#### TASK DIRECTIONS:
According to the publishing guide, what should you make sure of first, before choosing a route?

#### TEXT BLOCK:

_ _ _ _ _ _ _

Publishing Guide
How to Publish a Book: Choose the Right Route
Publishing starts before you upload a file or approach an agent. First, make sure the manuscript is genuinely ready. Then choose the route that matches your goals, budget, timescale and appetite for control.

Speak, shape and assess your manuscript before spending heavily on publishing services.
Traditional publishing

The usual route is a literary agent first, then a publisher. Some independent and specialist publishers accept direct submissions, but agent representation is normal in most fiction and much general non-fiction.
A typical query package may include a query letter, a synopsis, an author biography, comparable titles and sample chapters. Non-fiction proposals often need a clear audience, a market case, a chapter outline, evidence of author platform and sample material before the full manuscript is complete.

_ _ _ _ _ _ _

#### LISTED RECORDS:
Ga 10.481 4.218 10.407
O 6.742 9.446 10.569
O 5.095 0.79 10.823
O 10.197 10.53 10.758
Ga 7.196 4.842 10.889
O 2.391 7.517 10.866
Ga 4.654 2.661 10.992
O 8.245 12.603 11.009
O 10.91 5.852 11.126
Zn 3.135 9.193 11.296
Ga 11.434 1.287 11.444
Zn 9.286 7.072 11.377
Ga 2.915 5.854 11.499
O 11.276 3.079 11.555
O 6.196 3.478 11.606
Ga 6.639 0.265 11.758
Ga 1.33 3.005 11.851
O 1.254 5.03 11.87
O 0.587 1.048 12.008
Zn 11.696 8.879 12.02
Zn 3.944 11.806 11.986
Zn 0.986 11.612 12.108
Ga 9.601 11.651 12.058
O 3.246 2.783 12.152
O 7.75 6.043 12.194
Ga 6.248 9.629 12.327
Ga 12.22 5.809 12.487
O 4.368 5.847 12.588
O 5.809 11.38 12.565

A periodic cell (Ga36HO90Zn36, charge -1), relaxed in HSE06:
163
Lattice="12.613 0 0 0 12.613 0 0 0 12.613" pbc="T T T"
O 4.566 8.713 0.02
O 10.372 0.563 0.132
O 10.112 8.058 0.116
O 12.04 10.62 0.142
O 2.597 10.454 0.225
Zn 6.077 6.959 0.394
O 0.194 7.456 0.476
O 6.538 1.152 0.759
Zn 6.764 3.094 0.817
O 8.716 10.825 0.752
O 7.001 8.629 1.016
O 0.854 3.112 1.063
Zn 9.072 5.324 1.059
O 3.92 0.143 1.2
O 8.539 3.504 1.214
Zn 9.41 1.83 1.313
Zn 3.899 2.132 1.277
O 11.122 5.134 1.256
Zn 8.958 8.785 1.345
Zn 0.117 1.337 1.37
Ga 3.463 9.251 1.48
Ga 4.351 5.255 1.707
O 5.195 3.576 1.921
Ga 12.031 11.033 1.91
O 0.784 12.269 1.899
Ga 5.653 12.568 1.912
Ga 0.46 7.88 2.217
O 11.191 2.088 2.313
O 5.696 6.393 2.255
O 2.746 5.142 2.444
Ga 1.814 3.631 2.538
Ga 11.449 3.871 2.533
O 8.691 6.653 2.452
O 2.286 8.191 2.462
Ga 8.781 11.482 2.476
Zn 2.55 12.306 2.538
O 8.703 0.741 2.845
O 4.627 9.659 2.848
O 6.828 11.49 2.786
O 2.736 2.06 2.878
Zn 6.601 9.537 2.85
O 12.362 9.485 2.865
O 10.656 11.703 2.878
O 8.752 9.655 3.114
Ga 7.098 6.729 3.408
O 5.245 0.972 3.533
Zn 10.365 6.407 3.487
O 12.316 6.73 3.486
O 0.369 3.977 3.632
Zn 10.541 0.839 3.68
Zn 5.872 3.741 3.739
O 10.247 4.405 3.881
Zn 7.168 0.853 4.038
O 2.898 11.339 4.13
Ga 3.807 1.775 4.424
Zn 2.431 7.75 4.364
O 6.919 8.273 4.425
O 6.88 5.305 4.554
Ga 4.212 10.196 4.581
Zn 8.5 4.115 4.66
Ga 0.505 5.533 4.667
Ga 12.251 9.971 4.679
O 7.242 2.69 4.756
Ga 8.933 8.922 4.79
O 4.441 3.428 5.054
O 9.551 7.188 5.061
O 0.058 11.706 5.107
O 2.161 6.03 5.16
O 10.575 9.784 5.311
O 10.413 1.694 5.436
O 0.86 8.794 5.388
O 2.596 1.194 5.584
Zn 1.884 12.072 5.611
Zn 10.887 3.565 5.662
O 3.542 8.765 5.67
O 5.562 10.656 5.715
O 7.684 12.609 5.741
Zn 3.265 4.716 6.036
O 12.175 4.906 6.123
Zn 6.001 2.723 6.307
Zn 11.878 0.287 6.358
Zn 6.395 5.69 6.412
Zn 6.519 8.978 6.365
O 8.329 9.645 6.423
Ga 9.06 0.919 6.49
O 9.264 4.532 6.526
Ga 6.142 12.123 6.639
Ga 9.293 6.399 6.678
Ga 1.977 9.286 6.708
O 5.224 1.108 6.859
Ga 9.902 10.438 6.91
O 10.207 12.217 7.134
O 4.545 5.799 7.21
O 7.631 6.934 7.196
O 2.108 10.982 7.306
O 0.31 1.378 7.407
Zn 2.196 1.786 7.364
O 2.442 3.7 7.441
O 6.516 4.077 7.546
Zn 4.043 7.627 7.553
O 10.735 6.75 7.835
Ga 11.934 5.333 7.875
O 8.577 1.724 8.034
Zn 8.376 3.647 8.114
O 2.252 8.195 8.147
O 5.607 8.626 8.093
O 11.015 9.818 8.223
O 5.881 11.911 8.474
Ga 4.842 0.897 8.735
O 11.212 3.873 8.715
Ga 5.057 4.688 8.719
H 8.48 11.201 8.705
O 3.027 0.604 8.77
O 0.825 5.797 8.819
Zn 12.225 2.146 8.943
Zn 7.047 7.487 8.998
Ga 10.73 8.194 9.015
Ga 1.968 4.297 9.065
Ga 2.35 11.548 9.067
O 4.792 2.825 9.176
Zn 9.096 0.306 9.264
Zn 5.43 10.215 9.261
Ga 1.181 7.5 9.488
Zn 11.653 11.182 9.592
O 6.19 5.83 9.72
O 8.987 8.032 9.678
O 11.065 0.609 9.773
O 3.454 5.007 9.902
Zn 8.514 10.023 9.887
O 1.153 2.952 9.996
O 8.689 4.236 9.967
O 12.219 8.218 10.105
O 0.897 11.257 10.13
O 3.686 10.699 10.175
Ga 10.487 4.22 10.403
O 6.74 9.443 10.568
O 5.098 0.796 10.814
O 10.193 10.554 10.769
Ga 7.204 4.837 10.884
O 2.384 7.516 10.864
O 8.234 0.002 11.016
Ga 4.661 2.659 10.989
O 10.919 5.842 11.137
Zn 3.123 9.195 11.306
Ga 11.435 1.29 11.444
Zn 9.298 7.063 11.375
O 11.27 3.075 11.54
Ga 2.917 5.858 11.497
O 6.198 3.481 11.597
Ga 6.626 0.264 11.757
Ga 1.347 3.002 11.852
O 1.262 5.03 11.877
O 0.583 1.042 12.009
Zn 11.699 8.863 12.033
Zn 3.947 11.793 12
O 3.256 2.774 12.149
Zn 0.965 11.604 12.096
Ga 9.582 11.668 12.058
O 7.758 6.033 12.186
Ga 6.229 9.624 12.316
Ga 12.225 5.795 12.495
O 4.369 5.856 12.585
O 5.809 11.376 12.55

A periodic cell (Ga36HO90Zn36, charge +1), relaxed in r2SCAN:
163
Lattice="12.613 0 0 0 12.613 0 0 0 12.613" pbc="T T T"
O 4.556 8.714 0.033
O 10.406 0.65 0.139
O 2.568 10.439 0.208
Zn 6.072 6.981 0.382
O 12.597 7.436 0.535
O 8.62 10.939 0.601
O 6.428 1.188 0.768
Zn 6.75 3.104 0.812
O 6.995 8.637 1.033
O 0.848 3.153 1.104
Zn 9.06 5.261 1.115
O 3.885 0.122 1.204
Zn 3.926 2.122 1.271
O 8.509 3.481 1.313
O 11.113 5.107 1.305
Zn 8.953 8.693 1.323
Zn 0.191 1.344 1.442
Zn 9.445 1.847 1.383
Ga 3.44 9.254 1.48
Ga 4.382 5.267 1.736
Ga 11.975 11.01 1.781
O 0.781 12.205 1.809
O 5.203 3.579 1.949
Ga 5.621 12.567 1.931
Ga 0.44 7.885 2.245
O 5.747 6.401 2.252
O 11.234 2.054 2.379
O 8.765 6.74 2.374
O 2.266 8.169 2.442
Ga 8.756 11.483 2.378
O 2.781 5.179 2.507
Zn 2.531 12.226 2.513
Ga 1.866 3.648 2.558
Ga 11.499 3.842 2.579
O 6.819 11.471 2.749
Zn 6.572 9.534 2.849
O 12.327 9.504 2.813
O 10.636 11.694 2.775
O 8.703 0.73 2.851
O 2.756 2.056 2.88
O 4.599 9.667 2.859
O 8.784 9.655 3.02
Ga 7.158 6.75 3.389
Zn 10.396 6.406 3.484
O 12.334 6.729 3.528
O 5.259 0.951 3.567
Zn 10.561 0.76 3.71
Zn 5.94 3.718 3.74
O 0.421 3.969 3.673
O 10.307 4.413 3.933
Zn 7.184 0.838 4.044
O 2.858 11.336 4.146
Ga 3.822 1.773 4.426
Zn 2.418 7.786 4.353
O 6.962 8.301 4.41
O 6.961 5.305 4.525
Ga 12.24 10.048 4.619
Ga 4.197 10.206 4.603
Zn 8.559 4.073 4.676
Ga 0.532 5.529 4.688
Ga 8.929 8.985 4.749
O 7.28 2.673 4.798
O 9.556 7.239 5.01
O 4.49 3.426 5.08
O 12.598 11.798 5.104
O 2.167 6.081 5.219
O 0.847 8.863 5.335
O 10.555 9.884 5.255
O 10.409 1.647 5.46
O 2.604 1.227 5.607
Zn 1.828 12.12 5.581
Zn 10.946 3.511 5.699
O 3.527 8.766 5.688
O 5.57 10.63 5.726
O 7.698 12.582 5.744
Zn 3.404 4.804 5.901
O 12.353 4.748 6.202
Zn 11.828 0.322 6.434
Zn 6.059 2.696 6.358
Zn 6.419 5.688 6.371
Zn 6.551 8.951 6.387
O 8.345 9.675 6.44
Ga 9.03 0.926 6.52
O 9.336 4.562 6.532
Ga 9.284 6.438 6.62
Ga 1.944 9.311 6.697
Ga 6.16 12.092 6.652
O 5.244 1.091 6.891
H 1.338 3.865 6.874
Ga 9.936 10.453 6.898
O 4.552 5.806 7.192
O 7.62 6.966 7.153
O 0.285 1.56 7.311
O 2.209 3.768 7.323
O 2.052 11.02 7.286
O 10.137 12.233 7.319
Zn 2.212 1.652 7.416
O 6.561 4.105 7.547
Zn 4.05 7.667 7.53
O 10.778 6.79 7.723
Ga 11.901 5.347 7.881
O 8.571 1.799 8.037
Zn 8.435 3.725 8.122
O 5.626 8.624 8.121
O 2.251 8.232 8.152
O 11.041 9.821 8.211
O 5.987 11.894 8.508
O 11.218 3.888 8.746
Ga 5.114 4.728 8.713
O 3.048 0.573 8.78
Ga 4.879 0.871 8.76
O 0.804 5.826 8.828
Zn 12.29 2.194 8.956
Zn 7.083 7.504 8.995
Ga 10.73 8.184 8.954
O 4.681 2.886 9.113
Ga 1.953 4.374 9.122
Ga 2.363 11.501 9.064
Zn 5.539 10.203 9.307
Zn 9.251 0.576 9.364
Ga 1.18 7.54 9.49
O 9.026 7.872 9.648
Zn 11.65 11.205 9.583
O 6.227 5.848 9.735
O 11.184 0.757 9.802
O 3.459 5.096 9.859
O 1.244 2.947 9.979
O 8.732 4.243 10.009
O 12.194 8.226 10.095
O 0.884 11.268 10.119
O 3.721 10.692 10.162
Ga 10.53 4.207 10.445
O 9.892 11.017 10.435
O 6.804 9.359 10.643
O 5.039 0.85 10.763
Zn 8.752 9.507 10.778
Ga 4.614 2.714 10.947
Ga 7.213 4.821 10.899
O 2.334 7.539 10.917
O 8.183 0.385 10.992
O 10.967 5.837 11.187
Zn 3.149 9.199 11.286
Zn 9.33 6.865 11.369
Ga 11.539 1.358 11.505
Ga 2.945 5.892 11.511
O 11.444 3.163 11.601
O 6.19 3.462 11.573
Ga 6.557 0.36 11.734
Ga 1.365 3.007 11.879
O 1.297 5.033 11.882
O 0.677 1.074 12.045
Zn 11.747 8.804 11.994
Zn 3.902 11.795 11.995
Ga 9.438 11.926 11.967
Zn 0.984 11.61 12.095
O 3.267 2.828 12.172
O 7.778 5.99 12.234
O 9.807 8.504 12.253
Ga 6.203 9.656 12.358
Ga 12.259 5.694 12.547
O 5.782 11.415 12.464
O 4.397 5.853 12.593
O 11.977 10.614 12.61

_ _ _ _ _ _ _

#### YOUR SOLUTION:
That the manuscript is genuinely ready.